Did he sing? “I tried, but no. People wouldn’t listen,” he deadpans. “I sing to myself, like in the shower and to the artists I work with, but you’re not going to really hear me on a lead vocal anytime soon.”

Hazin basically fell into producing and songwriting after getting simple recording software, Cakewalk Home Studio, and experimenting, and working away on GarageBand on one of the computers at his high school (“instead of doing real work”). He then learned how to use Ableton Live.

 “I always stress, to every artist I work with, to be yourself”

“I started as an artist doing my own produced music, very weird conceptual-based experimental electronic music,” he says. “It was under my last name. Don’t go looking for it though ‘cause it’s not very good.”

A voracious learner, he explains, “I’m very obsessive in arts, in general. I love poetry, and art, and museums, and sculptures, and movies, and music, just the whole culture. So those projects, I was taking spoken poetry and chopping it up, and doing weird stuff. It was fun.”

At Ryerson University, he enrolled in the Radio and Television Arts (RTA) program. “I wanted to be surrounded by the academic environment,” says Hazin, “but I learned halfway through university that a lot of that is outside of school, so I just started doing a lot of learning on my own.”

The first artist he worked with was in 2014, a schoolmate, Maccie, creating music in an alt-pop vein.  “From there, my community started to grow more and more, and I started to work a whole bunch of different artists — I still do work with them.”

If he has an approach as a producer or co-writer, it’s this: “I always stress, to every artist I work with, to be yourself.

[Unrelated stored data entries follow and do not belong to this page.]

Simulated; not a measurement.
{"formula": "Fe2MnSi", "space_group": "P4/mmm", "property": "Bader charges", "method": {"name": "r²SCAN, with Bader's analysis of the density", "program": "our DFT code", "known_error": "In our tests on over 100 crystals, our DFT code's and VASP's mean charges of an element differed by 0.01 e in the median, and by about 0.3 e at most, in perchlorates, where our DFT code's match a calculation with all the electrons."}, "notes": ["A Bader charge is not an oxidation state: in a salt it's usually smaller, and in an alloy it also counts how the atoms share the space.", "Our own script averages the atoms' charges, and gives any maximum of the density on a bond between two like atoms of a non-metal or metalloid to those atoms.", "Electrons between the atoms, as in an electride, count as an atom's unless the density has a maximum there.", "The remaining notes are on the crystal's structure and ground state.", "r²SCAN puts the magnetic metals Cr, Fe and Co too low in energy beside many of their compounds, so one that has been made can seem unstable, most of all where that element is among its competing phases.", "r²SCAN can give a metal moments that are too large, or that the real one lacks, and can choose the wrong order."], "structure": {"cell": {"a": 3.536, "c": 3.724}, "sites": [["Fe", "2e", 0, 0.5, 0.5], ["Mn", "1a", 0, 0, 0], ["Si", "1c", 0.5, 0.5, 0]], "relaxed_in": "r²SCAN", "starting_structure": "a calculated one from the Alexandria database"}, "values": {"mean_charges_e": {"Fe": 0.05, "Mn": 0.3, "Si": -0.39}, "mean_basin_volumes_Å3": {"Fe": 11.1, "Mn": 10.6, "Si": 13.7}}, "ground_state": {"method": "r²SCAN", "program": "our DFT code", "energy_above_hull_meV_per_atom": 41, "magnetic_order": "ferromagnetic"}, "run_times": {"this_property": ["Our DFT code, r²SCAN single point with Bader charges (4 atoms, 4,394 k-points, spin-polarised): 65 s on 4 vCPUs (AMD EPYC)."]}}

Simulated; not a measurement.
{"formula": "La2Zn4AlGe3", "space_group": "P-4m2", "property": "plasma frequency and Fermi velocity", "method": {"name": "r²SCAN", "program": "The DFT code and BoltzTraP2 26.3.1", "known_error": "In our tests on 28 metals, its plasma frequencies missed the measured ones by 13% in the median and were mostly too high, most of all in the magnets Fe and FeSn, at 1.7 and 2.6 times the measured."}, "notes": ["BoltzTraP2 interpolated the bands from 1672 irreducible k-points. The sums over the Fermi surface are at 300 K, without spin–orbit coupling. The plasma frequency is Drude's, unscreened. All electrons are taken to have one mean free path λ, which isn't calculated. Correlations that make electrons heavier are left out."], "structure": {"cell": {"a": 4.346, "c": 10.43}, "sites": [["La", "2g", 0, 0.5, 0.2507], ["Zn", "1a", 0, 0, 0], ["Zn", "1b", 0.5, 0.5, 0], ["Zn", "2g", 0, 0.5, 0.6308], ["Al", "1c", 0.5, 0.5, 0.5], ["Ge", "1d", 0, 0, 0.5], ["Ge", "2g", 0, 0.5, 0.8666]], "relaxed_in": "r²SCAN", "starting_structure": "a calculated one from the Alexandria database"}, "values": {"plasma_frequency_eV": 3.87, "rms_fermi_velocity_1e5_m_per_s": 6.58, "resistivity_times_mean_free_path_1e-16_ohm_m2": 23.6, "lowest_plasma_frequency_eV": 2.81, "highest_plasma_frequency_eV": 4.3, "resistivity_times_mean_free_path_along_best_axis_1e-16_ohm_m2": 20.3, "resistivity_times_mean_free_path_along_worst_axis_1e-16_ohm_m2": 35.1}, "ground_state": {"method": "r²SCAN", "program": "dft", "energy_above_hull_meV_per_atom": 36, "magnetic_order": "none"}, "notes_on_the_results": {"notes": ["The plasma frequency is 4.30 eV in the ab plane and 2.81 along c, with a root mean square of 3.87. On their own k-mesh, these sums have 0.26 states per eV and atom at the Fermi level.", "The resistivity times λ is 20.3 × 10⁻¹⁶ Ω m² in the ab plane and 35.1 along c, with a harmonic mean of 23.6."]}, "run_times": {"this_property": ["r²SCAN single point with band energies (10 atoms, 256 k-points, bands at 50 k-points): 28 s on 4 vCPUs (AMD EPYC).", "r²SCAN single point with band energies, 8 runs (10 atoms, 256 k-points): from 13 s (bands at 115 k-points) to 61 s (bands at 1,672 k-points) on 16 vCPUs (AMD EPYC), summing to 4.0 min.", "BoltzTraP2, band interpolation and Boltzmann transport, 5 runs (10 atoms): from 3 s (5 bands, 50 irreducible k-points) to 26 s (6 bands, 1,672 irreducible k-points) on 4 vCPUs (AMD EPYC), summing to 47 s.", "Together these used 68 vCPU-minutes."]}}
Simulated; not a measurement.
{"formula": "CuPd2F11", "space_group": "Ibam", "property": "Bader charges", "method": {"name": "r²SCAN+rVV10, with Bader's analysis of the density", "program": "our DFT code", "known_error": "In our tests on over 100 crystals, our DFT code's and VASP's mean charges of an element differed by 0.01 e in the median, and by about 0.3 e at most, in perchlorates, where our DFT code's match a calculation with all the electrons."}, "notes": ["Sites are numbered by element in the order of the structure's list, and are given only where an element's atoms differ by 0.05 e or more.", "A Bader charge is not an oxidation state: in a salt it's usually smaller, and in an alloy it also counts how the atoms share the space.", "Our own script averages the atoms' charges, and gives any maximum of the density on a bond between two like atoms of a non-metal or metalloid to those atoms.", "Electrons between the atoms, as in an electride, count as an atom's unless the density has a maximum there.", "The remaining notes are on the crystal's structure and ground state.", "Without a U, r²SCAN+rVV10 can turn an insulating oxide or halide with moments into a metal.", "r²SCAN+rVV10 can give a metal moments that are too large, or that the real one lacks, and can choose the wrong order."], "structure": {"cell": {"a": 7.634, "b": 10.672, "c": 10.271}, "sites": [["Cu", "4a", 0, 0, 0.25], ["Pd", "8j", 0.2276, 0.4104, 0], ["F", "4d", 0.5, 0, 0], ["F", "8j", 0.0614, 0.8274, 0], ["F", "16k", 0.1459, 0.3102, 0.1335], ["F", "16k", 0.178, 0.0261, 0.1309]], "relaxed_in": "r²SCAN+rVV10", "starting_structure": "a calculated one from the Alexandria database"}, "values": {"mean_charges_e": {"Cu": 1.47, "Pd": 1.97, "F": -0.49}, "charges_of_unlike_sites_e": {"F1": -0.59, "F2": -0.44, "F3": -0.43, "F4": -0.56}, "mean_basin_volumes_Å3": {"Cu": 12.3, "Pd": 10.3, "F": 14.8}}, "ground_state": {"method": "r²SCAN+rVV10", "program": "our DFT code", "energy_above_hull_meV_per_atom": 137, "magnetic_order": "ferrimagnetic"}, "notes_on_the_results": {"notes": ["The basins leave out 6% of the cell, where the density is under 0.001 electrons per bohr³.", "The remaining notes are on the crystal's structure and ground state.", "The ground state's Fermi level lies about 0.1 eV below a gap of about 1.2 eV, with 2 holes between them for every 28 atoms."]}, "run_times": {"this_property": ["Our DFT code, r²SCAN+rVV10 single point with Bader charges, 2 runs (28 atoms, 256 k-points, spin-polarised): 1.7 to 2.0 min each on 16 vCPUs (AMD EPYC)."]}}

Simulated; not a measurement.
{"formula": "Cs2GdHoSe4", "space_group": "P-3m1", "property": "magnetic ground state among collinear orders", "method": {"name": "r²SCAN+rVV10", "program": "our DFT code", "known_error": "On compounds whose moments are Gd's in our tests, it told rightly whether a magnet has a net moment or is an antiferromagnet in 74 of 88, and gave a net moment to 14 of the 68 antiferromagnets. Its competing phases and elements may have used any of our builds. Put on one zero, their energies agreed within 0.13 meV per atom in nine of ten, but about one magnetic run in fifty ended in another state."}, "notes": ["The moments are spins alone, and a site's is that within a sphere whose radius is about 0.4 of its atom's shortest bond.", "Ho is calculated as trivalent, with its 4f electrons held in the core, so their moment and levels are left out. Its PAW file is pslibrary's, regenerated with an added f projector that was set by agreement with VASP.", "The gap in r²SCAN+rVV10 is usually too narrow, but the 4f levels that are left out, above all Pr's and Tb's, can really lie inside a wide gap, and make the real one narrower still.", "The nearest spins form triangles, whose three spins can't all be opposed. So a non-collinear order, which this search leaves out, may be lower."], "caution": "Some of these results are doubtful; see the notes after them.", "values": {"magnetic_order_without_the_4f_moments_of_Ho": "antiferromagnetic", "kind_of_order_is_decided_in_this_method": true, "net_moment_without_the_4f_moments_of_Ho_μB_per_formula_unit": 0.0, "site_moments_without_the_4f_moments_of_Ho_μB": {"Gd": [6.99, -6.99]}, "list_of_orders": [{"order": "the ground state's order (spins opposed in 2/3 of the Gd–Gd pairs at 4.22 Å, 2/3 at 7.30 Å and none at 16.60 Å)", "energy_meV_per_magnetic_atom": -1.8}, {"order": "spins opposed in 2/3 of the Gd–Gd pairs at 4.22 Å, 2/3 at 7.30 Å and all at 16.60 Å", "energy_meV_per_magnetic_atom": -1.8}, {"order": "spins opposed in 2/3 of the Gd–Gd pairs at 4.22 Å, 1/3 at 7.30 Å and all at 16.60 Å", "energy_meV_per_magnetic_atom": -1.7}, {"order": "spins opposed in none of the Gd–Gd pairs at 4.22 Å, none at 7.30 Å and all at 16.60 Å", "energy_meV_per_magnetic_atom": 0.0}, {"order": "parallel spins", "energy_meV_per_magnetic_atom": 0}]}, "structure": {"cell": {"a": 4.217, "c": 16.598}, "sites": [["Cs", "2d", "1/3", "2/3", 0.2515], ["Gd", "1a", 0, 0, 0], ["Ho", "1b", 0, 0, 0.5], ["Se", "2d", "1/3", "2/3", 0.5921], ["Se", "2d", "1/3", "2/3", 0.9047]], "relaxed_in": "r²SCAN+rVV10", "starting_structure": "a calculated one from the Open Quantum Materials Database"}, "ground_state": {"method": "r²SCAN+rVV10", "program": "our DFT code", "energy_above_hull_meV_per_atom": 1}, "notes_on_the_results": {"notes": ["By their coarse meshes of k-points, the list's energies can be several meV off.", "Spins are opposed in 2/3 of the Gd–Gd pairs at 4.22 Å. The spins form alternating (100) layers, 3.7 Å apart.", "This is the lowest state found from five collinear starts. The list's distances and energies, per Gd, are from rougher runs with fewer k-points, on the structure relaxed from parallel spins. With the full k-points, and relaxed only where that promised a gain, this state lies 1.7 meV per Gd below parallel spins. Relaxing this order promised next to no gain, so its structure is the one to which the parallel start relaxed."]}}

“There might be some other producers and writers that are always looking for something, and they might not be looking at the artist in front of them,” says Hazin. “But to me, the best stuff comes from being honest and truthful to who the person and that character is. I think when you tell that to an artist, it gives them the confidence that they’re enough.”

With Ren and Anna Sofia, Hazin co-wrote with them, but their respective sounds were arrived at after years of trying things out “until it feels right,” he says. “Sometimes it takes a journey until the artists find where they’re most comfortable being, and I’ve been a part of their journey. Where it goes from here, who knows?”

As for his personal career goals, unsurprisingly, he wants to continuing learning, and would like to continue working with rock bands, pop acts, indie-folk, or hip-hop production styles.

“I definitely think my strong suit is that I’ve recorded and produced live bands like After Funk,” says Hazin, “that’s more in a traditional, old-school sense of producing – where we’re writing and arranging songs, and then producing the sounds, as opposed to more of a beat-maker or modern-day producer approach. That’s something years ago that I wanted, to have both, of because a lot of the producers that I look up to – like Pharrell, Rick Rubin, and Frank Dukes – have best of both worlds.”